Pick countries that are reforming their economies

But this cheap currency strategy isn't really working anymore. Developed markets in Europe and the US aren't buying as many imports as before. And with shale gas driving down energy prices in America, we're even seeing some manufacturing return to the US.

So emerging market countries now need to focus on boosting consumption at home, and creating economies that can deliver sustainable growth.

And you're much more likely to achieve that goal if you can combine good corporate governance with a free(ish) market economy.

China is one country following this path. Last month's Third Plenum' announced a new reform programme to be implemented over the next decade. I've already covered the plenum here, but I can say that I've become even more positive since I wrote that piece.

It looks like the new Central Reform Group' will be a big driver of reform, and if President Xi Jinping ends up running the group, that will be further confirmation that this reform programme is for real.

One of the most interesting aspects of the reform package is its focus on state-owned enterprises. These companies control large parts of the Chinese economy, and aren't exactly dynamic.

They're now going to be expected to pay higher dividends, which in turn should put them under greater pressure to behave like true profit-maximising businesses. In other words, they'll have to care about things like efficiency, waste, and maybe even customer service.

This is all very encouraging.

Even better, valuations in China still look cheap. The Shanghai Composite Index is trading on a price/earnings (p/e) ratio of just 11, and the market is 50% below its 2007 peak.

I've previously highlighted the JP Morgan Chinese investment trust and I still like it. It invests across Hong Kong, China and Taiwan and has a good record of beating its benchmark. The discount is 10% (in other words, you can buy the trust for less than the underlying value of its portfolio). This is fairly average, so there's no great scope for a large narrowing of the discount, but there is plenty of potential for strong growth in the fund's net asset value.

I also like the First State China Growth fund. Once again, this fund invests across Hong Kong, Taiwan and China. It's the top-performing China fund in recent times and places a big emphasis on governance as part of the investment process.

It's not just about China

The most significant part of that package is now progressing through the Mexican parliament. That's the abolition of the monopoly held by state-owned oil company, Pemex.

All of Mexico's oil reserves are owned by Pemex. But Pemex doesn't have the expertise to extract shale gas and oil from Mexico's less accessible oil fields, and the large Western oil companies aren't willing to help unless they can own a chunk of the reserves. ExxonMobil isn't interested if it's just paid a service fee.

The reforms mean that large Western oil companies can own a stake in the reserves. So you should expect to see higher oil production in Mexico, as well as cheaper energy for the Mexican economy.

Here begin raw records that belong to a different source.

Calculated properties

SrCaZr2O6 (I-42m)
functional: PBE0@PBE
calculated energy band gap: 6.4 eV

BaSi4O9 (C2)
functional: HISS
calculated energy band gap: 7.1 eV

TiTa2VC3 (R3m)
functional: AM05
calculated energy band gap: 0.0 eV

Zr2PtNi (Amm2)
functional: LDA
calculated energy band gap: 0.0 eV

Mg3LiHg2 (P4/mmm)
functional: MN12-SX
calculated energy band gap: 0.0 eV

MoIrCo (P21/m)
functional: r²SCAN
calculated energy band gap: 0.0 eV

CoNiP (P4/nmm), +3% biaxial strain in the (100) plane
functional: SCAN
calculated energy band gap: 0.0 eV

Ag5Pt4Ni (Pmmm)
functional: HSE06
calculated energy band gap: 0.0 eV

Sr8SnPbO12 (R-3)
functional: AM05
calculated energy band gap: 2.4 eV

Hf3Te2 (I4/mmm)
functional: LDA
calculated energy band gap: 0.0 eV

Zn3STe2 (C222)
functional: mTASK
calculated energy band gap: 1.5 eV

Rb2NiF5 (P4/mmm), ferromagnetic (100) sheets with alternating magnetization
functional: HSE06
calculated energy band gap: 2.8 eV

33R-SiC (R3m), +1.2% biaxial strain in the (10-10) plane
functional: r²SCAN
calculated energy band gap: 2.2 eV
measured: unstrained SiC (33R, R3m): band gap 3.0 eV

TaRhCoZn (I-4m2)
functional: BEEF-vdW
calculated energy band gap: 0.0 eV

Ta6FeC3S6 (C2/m)
functional: LDA
calculated energy band gap: 0.0 eV

La2Pt2SiGe3 (Amm2), uniaxial [001] strain of +1.5%
functional: OFR2
calculated energy band gap: 0.0 eV

LiZrPdAl (P4/nmm)
functional: LDA
calculated energy band gap: 0.0 eV

C9Fe3O9Te2 (P-1), P = 1.5 GPa
functional: HSE06
calculated energy band gap: 2.5 eV

Ta12RhAuSb2 (Pmm2), +0.8% equibiaxial strain in (001)
functional: PBEsol
calculated energy band gap: 0.0 eV

WCr10 (C2/m)
functional: HSEsol
calculated energy band gap: 0.0 eV

WMoO6 (P3m1), P3m1 ordering, 33% unlike pairs
functional: DD-RSH-CAM
calculated energy band gap: 3.8 eV

HfZrFe4 (P-3m1), on the lattice of HfTiFe4
functional: SCAN+rVV10
calculated energy band gap: 0.0 eV

CsTlCu2Cl4 (I222)
functional: DD-RSH-CAM
calculated energy band gap: 6.0 eV

Mo5Co (Cmmm)
functional: PBEsol+DMFT
calculated energy band gap: 0.0 eV

Ca4Pd3Zn (Pmm2)
functional: HSE06
calculated energy band gap: 0.0 eV

Cs3Na6SbAs2O12 (I222)
functional: r²SCANh
calculated energy band gap: 4.4 eV

BiVCl6 (R-3)
functional: BEEF-vdW
calculated energy band gap: 0.2 eV

TaPd6Zn (P4/mmm)
functional: r²SCAN
calculated energy band gap: 0.0 eV

Ca2LaInSi (I4mm), -1.5% biaxial strain in the (001) plane
functional: PBEsol
calculated energy band gap: 0.0 eV

C3Si (Pmma)
functional: PBEsol
calculated energy band gap: 0.2 eV

TiSnPtSe6 (P312), P = 8 GPa
functional: HSE06
calculated energy band gap: 0.0 eV

PbTaO3 (Pm-3m)
functional: HSE06
calculated energy band gap: 0.0 eV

Sadly, the Mexican market isn't as cheap as China. The flagship index, the IPC, is on a p/e of 20, with a dividend yield of 1.49%. Still, the potential is big, so I'm tempted to invest here - but on a smaller scale to China. My colleague James McKeigue runs through some ways to invest in Mexico here.

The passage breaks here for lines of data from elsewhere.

With DFT-PBE, we obtain for MnTe (P6₃/mmc) (under an applied pressure of 1 GPa) a net magnetic moment μ of 0.0 μ_B/atom.
Calculations on ordered MgS₀.₈₇₅Se₀.₁₂₅ (P3m1) (ε_[11̄00] = -0.5%, uniaxial) with DFT-PBE yield a total energy per atom referenced to zero strain of 0.101 meV atom⁻¹ and a uniaxial stress (tension positive) of -0.269 GPa.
Computed values

## Ca₃PSb (space group Pmmn)
TASK results
hole mass (harmonic mean over directions): 0.572 m_e
median energy of the optical transitions: 4.636 eV

## BiGa₂FeO₆ (space group R3)
DFT (PBEsol) results
remark: not the ground state
hole mass (harmonic mean over directions): 2.343 m_e
shear modulus (Hill average): 64.46 GPa
Young's modulus (Hill average): 171.0 GPa
elastic constant C11: 290.2 GPa
elastic constant C12: 151.8 GPa
elastic constant C13: 99.31 GPa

Task: estimate the SevenNet-l3i5 (machine-learned potential) result for trigonal NbMn8Co3 (P3m1, no. 156).
Answer: elastic modulus C44 51.86 GPa, Voigt-Reuss-Hill Poisson ratio ν_VRH 0.339, longitudinal sound velocity vl (polycrystalline) 5.487 km s⁻¹, aggregate shear-wave velocity VS 2.705 km s⁻¹ and θD^el 398.4 K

First-principles data

[OFR2] Zr₃Pt₂RuZn₃ (space group P6̄2m): density of states within about 0.2 eV of the Fermi level = 0.739 states/eV per atom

First-principles data

We ran vdW-DF3-opt1 on Sn2SiGe2 in R3m, No. 160 (remark: doubtful: it includes the strain energy of another functional's geometry) and found that its formation energy from the elements is 0.11 eV/atom.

Calculated properties

m-hafnium oxide, W at the Hf position, spin state with total moment 2 μB for defect charge -2 and 1 μB for defect charge -3, metastable form of the defect at charge -2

The countries that aren't reforming

India is interesting at the moment. It's possible that it will move firmly into the reform' camp in 2014. If Narendra Modi, currently chief minister of Gujarat and a keen reformer, wins the next Indian election in six months' time, he could combine with the new governor of the central bank, Raghuram Rajan, to push through changes.

You can't be certain how the election will go, so I'm not suggesting you should invest in India right now (it's not cheap either). But keep it on the watch list.

Russia and Brazil on the other hand, are floundering badly. Their political leaders don't appear to have the stomach for serious change.

Don't get me wrong, if you invested in either country now, you might make money. Neither is expensive, and Russia, in particular, looks cheap on several measures. If you are looking for a high-risk bet that could potentially pay off, it's worth a look, as my colleague Merryn Somerset Webb has mentioned on several occasions.

However, for my money, China and Mexico while still risky are at least progressing in the right direction. If they can keep that up, it should make them better bets than countries that are in danger of being stuck in the emerging' camp for good.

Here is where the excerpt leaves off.